Monte Clark Gallery is pleased to present Garry Winogrand’s portfolio of photographs entitled Women are better than men. Not only have they survived, they do prevail alongside a photograph by Larry Clark.

Winogrand’s 1982 series consists of 15 silver gelatin prints depicting women photographed between 1969 and 1980. The photographs—taken on the streets of Beverly Hills and Venice, CA, New York, Houston, TX, and Hutchinson, KS—show mothers, cheerleaders, friends, businesswomen; some of the women seem to know that they are being photographed, while others are oblivious. Seemingly, Winogrand himself was aware of the problematic gesture of photographing women on the street¬: his previous series “Women are Beautiful” was titled by his publisher, though he had originally planned to call the works “Observations of a Male Chauvinist Pig.”

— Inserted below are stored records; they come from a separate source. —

CoRh$_2$Si (space group I4/mmm) | DFT-PBEsol | total magnetic moment per atom: 0.52 Bohr magnetons per atom
FeY$_2$C (space group Immm), spins ferromagnetic | DFT-r2SCAN | total magnetic moment per atom: 0.43 Bohr magnetons per atom
cubic lanthanum ferrite | DFT (LDA) | total magnetic moment per atom: 0.57 Bohr magnetons per atom [measured: LaFeO3 (orthorhombic perovskite, Pnma): saturation moment per atom = 0.0088 μB (single crystal, in a saturating field, weak ferromagnetic moment of canted antiferromagnet, bulk)]
bunsenite (nickel oxide) | HSEsol (remark: not the ground state) | total magnetic moment per atom: 1.00 Bohr magnetons per atom
MnFeO$_3$ (space group P2$_1$/m) | AM05 | total magnetic moment per atom: 1.40 Bohr magnetons per atom
AlNiIrFe (space group Pmmm) | MS-B86bl | total magnetic moment per atom: 0.91 Bohr magnetons per atom
Nb$_2$CoLaO$_7$Br (space group P4/mmm), +1.5% biaxial strain in the (001) plane | DFT-HSE06 | total magnetic moment per atom: 0.25 Bohr magnetons per atom
CrMo$_5$N$_6$ (space group C2/m) | DFT (LDA) | total magnetic moment per atom: 0.26 Bohr magnetons per atom
ReCaF$_6$ (space group R$\bar{3}$) | DFT-HSE06 | total magnetic moment per atom: 0.38 Bohr magnetons per atom
WV3S4Se2Te2 (space group P3m1), on the lattice of WMo3S4Se2Te2 | r2SCAN+D3(BJ) | total magnetic moment per atom: 0.26 Bohr magnetons per atom
PtCo (space group P$\bar{3}$m1) | DFT-r2SCAN | total magnetic moment per atom: 1.15 Bohr magnetons per atom [measured: PtCo (tetragonal, P4/mmm): saturation moment per atom = 1.18 μB]
ZnRuMnMo (space group F$\bar{4}$3m), on the lattice of MoMnFeZn | DFT-PBEsol | total magnetic moment per atom: 0.19 Bohr magnetons per atom
Bi$_3$Mn$_4$ (space group C2/m) | HISS | total magnetic moment per atom: 2.31 Bohr magnetons per atom
Ni3Cu (space group I4/mmm) | DFT-r2SCAN | total magnetic moment per atom: 0.43 Bohr magnetons per atom
CuIr$_6$Fe (space group P4/mmm) | HSE12s | total magnetic moment per atom: 0.87 Bohr magnetons per atom
Tl$_{12}$Mn (space group Im$\bar{3}$) | r2SCAN+rVV10 | total magnetic moment per atom: 0.32 Bohr magnetons per atom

Computed values

With HSE06, we obtain for Sr₂NaLaIr (space group #123) (on the lattice of Sr2CaLaIr) a D(E) averaged from about 0.2 eV below to about 0.2 eV above E_F of 0.506 states/eV per atom.
Calculations on BaCa2Al (space group P4/mmm) (on the lattice of BaCa2Mg) with LDA (remark: doubtful) yield a D(E) averaged from about 0.2 eV below to about 0.2 eV above E_F of 1.253 states/eV per atom.
With HSE06, we obtain for CoSn-type NiIn (remark: without LO-TO splitting) an ω_max(Γ) of 241 cm^-1.
With PBEsol, we obtain for Ge₆SiC (space group #160) (+0.5% uniaxial strain along [0001]) (remark: without LO-TO splitting) an ω_max(Γ) of 722 cm^-1.
With PBEsol, we obtain for K₃BrCl₂F₆ (space group #12) an average distance from Cl to its 2 nearest neighbors of 1.871 Å and an average distance from Br to its 2 nearest neighbors of 1.975 Å.
With r2SCAN, we obtain for LaNi₂P₂ (space group #139) (at 7.5 GPa) a phonon-limited in-plane resistivity ρ_ab at 300 K of 27.38 micro-ohm cm, a c-axis electron-phonon resistivity at 300 K of 16.33 micro-ohm cm, an electron-phonon coupling constant λ of 0.352 and an electron MFP at 300 K of 8.106 nm. When LaNi2P2 (I4/mmm) at ambient pressure is measured, the resistivity is 152 μΩ cm (polycrystal, 300 K, four-probe ac).
With r2SCAN, we obtain for NiCu₃In₂ (space group #164) a D(E) averaged from about 0.2 eV below to about 0.2 eV above E_F of 0.299 states/eV per atom.
Calculations on La3YTe4F4 (space group P2/m) with HSE06 yield an average distance from La to its 6 nearest neighbors of 2.952 Å and an average distance from Y to its 6 nearest neighbors of 2.455 Å.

Though Larry Clark was first recognized for his photographs of the drug underworld in Tulsa, Oklahoma, his work shifted in the early ‘90s to exploring emerging masculinity in teenage boys and the media’s tendency to conversely demonize and eroticize them. Clark’s photograph in the exhibition shows a young shirtless boy on the precipice of manhood, seemingly glancing back at Winogrand’s women, looking both defiant and vulnerable.


Garry Winogrand (1928 – 1984) is one of America’s best-known photographers, having defined street photography in the ‘60s and ‘70s. John Szarkowski, former Director of Photography at the Museum of Modern Art, touted Winogrand as “the central photographer of his generation.” His work has been exhibited at numerous institutions worldwide, and publication highlights include his books Women are Beautiful, The Animals, and Fragments from the Real World. Winogrand was a three-time recipient of the Guggenheim Fellowship.

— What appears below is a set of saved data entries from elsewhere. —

Simulation summary

crystal	space group	case	theory	result	observed
tetragonal Ti₂LaKO₆	I-42m, tetragonal	-	DFT (PBEsol)	unit-cell edge length a 5.464 Å; cell parameter along the c axis 7.845 Å; ρ 5.242 g/cc; avg. NN distance r_NN 2.078 Å; shortest interatomic distance 1.954 Å	-
orthorhombic ordered PdGe₀.₅Si₀.₅	Pmn2₁, orthorhombic	-	DFT (PBE)	unit-cell edge length a 3.466 Å; lattice parameter b 5.819 Å; cell parameter along the c axis 6.273 Å; ρ 8.230 g/cc; avg. NN distance r_NN 2.495 Å; shortest interatomic distance 2.453 Å	-
HfNbC2	P4/mmm	Zr substituting for Hf, 1 in 8	DFT (PBEsol)	unit-cell edge length a 3.202 Å; cell parameter along the c axis 4.524 Å; mean distance between the dopant and its 6 nearest neighbours 2.276 Å; relative change in volume per atom 0.256 %	-
hexagonal ordered Mg₀.₅Zn₀.₅	P6₃/mmc, hexagonal	-	DFT (PBEsol)	unit-cell edge length a 5.224 Å; cell parameter along the c axis 8.864 Å	-
rhombohedral ordered In₀.₄Ga₀.₆As	R3m, rhombohedral	Si_As center (site 3 of 5), 6.67% Si doping	DFT (PBEsol)	unit-cell edge length a 4.121 Å; cell parameter along the c axis 50.50 Å; mean distance between the dopant and its 4 nearest neighbours 2.486 Å; relative change in volume per atom -0.305 %	-
rutile-type zirconium oxide	P4₂/mnm, tetragonal	+1% biaxial strain in the (001) plane	DFT (PBEsol)	unit-cell edge length a 4.902 Å; cell parameter along the c axis 3.223 Å	-
rhombohedral Cd₃SSe₂	R3, rhombohedral	P_S center (site 2 of 2), substitution level 1/4	r2SCAN meta-GGA	unit-cell edge length a 7.387 Å; cell parameter along the c axis 21.12 Å; mean distance between the dopant and its 4 nearest neighbours 2.513 Å; relative change in volume per atom -0.024 %	-
MnVSi2	P21	-	DFT (PBEsol)	unit-cell edge length a 4.588 Å; lattice parameter b 4.601 Å; cell parameter along the c axis 4.589 Å; ρ 5.557 g/cc; avg. NN distance r_NN 2.318 Å; β angle of the conventional unit cell 91.32 °	-
Y2Bi2Se3Te3	P1	I substituting for Se (site 1 of 3), 1 in 9	PBE+D3(BJ)	unit-cell edge length a 4.218 Å; lattice parameter b 7.278 Å; cell parameter along the c axis 10.33 Å; mean distance between the dopant and its 6 nearest neighbours 3.332 Å; relative change in volume per atom 1.829 %	-
ordered Mg₀.₈Zn₀.₂O	-	(100)-oriented film, approximately 9 Å thick, {211} in cubic notation	DFT (PBEsol)	unit-cell edge length a 2.989 Å; lattice parameter b 7.312 Å; avg. NN distance r_NN 1.965 Å; out-of-plane distance between the outermost atoms 7.699 Å	-
monoclinic ordered Ga₀.₇₅Al₀.₂₅As	Pm, monoclinic	-	DFT (PBE)	unit-cell edge length a 6.685 Å; lattice parameter b 4.066 Å; cell parameter along the c axis 7.028 Å; β angle of the conventional unit cell 90.02 °	-
rhombohedral NbHfCN	R3m, rhombohedral	Ti_Nb center, substitution level 1/7	DFT (PBE)	unit-cell edge length a 3.186 Å; cell parameter along the c axis 15.69 Å; mean distance between the dopant and its 6 nearest neighbours 2.221 Å; relative change in volume per atom -0.592 %	-
monoclinic TiGe₂O₆	C2/c, monoclinic	-	DFT (PBEsol)	unit-cell edge length a 10.05 Å; lattice parameter b 8.901 Å; cell parameter along the c axis 5.568 Å; ρ 4.095 g/cc; avg. NN distance r_NN 1.775 Å; β angle of the conventional unit cell 109.7 °	-
Cr3Si-type RhNb₃	-	-	DFT (PBEsol)	unit-cell edge length a 5.106 Å	a = 5.115 Å (A15, quenched from 1000 C, X-ray diffraction)
tetragonal GaCaN	P4/nmm, tetragonal	Zn_Ga center, 25% Zn doping	DFT (PBE)	unit-cell edge length a 3.570 Å; cell parameter along the c axis 7.665 Å; mean dopant–nearest-neighbour distance 1.897 Å; relative change in volume per atom -0.209 %	-
monoclinic AlGa₃P₂Sb₂	Cm, monoclinic	Sn_Sb center (next to 2 Al and 2 Ga), substitution level 1/8	r2SCAN meta-GGA	unit-cell edge length a 15.23 Å; lattice parameter b 4.032 Å; cell parameter along the c axis 7.143 Å; mean distance between the dopant and its 4 nearest neighbours 2.590 Å; relative change in volume per atom -0.190 %	-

Larry Clark (1943 – ) is an American photographer and filmmaker renowned for his striking imagery of troubled youth. His best-known works include the photobooks Tulsa (1971) and Teenage Lust (1983), and the film Kids (1995). His photographs reside in the collections of numerous institutions including the Museum of Modern Art, the Metropolitan Museum of Art, the Whitney Museum of American Art, and the Museum of Contemporary Art, Los Angeles. Clark has received the National Endowment for the Arts’ Photographers’ Fellowship (1973) and the Creative Arts Public Service Photographers’ Grant (1980).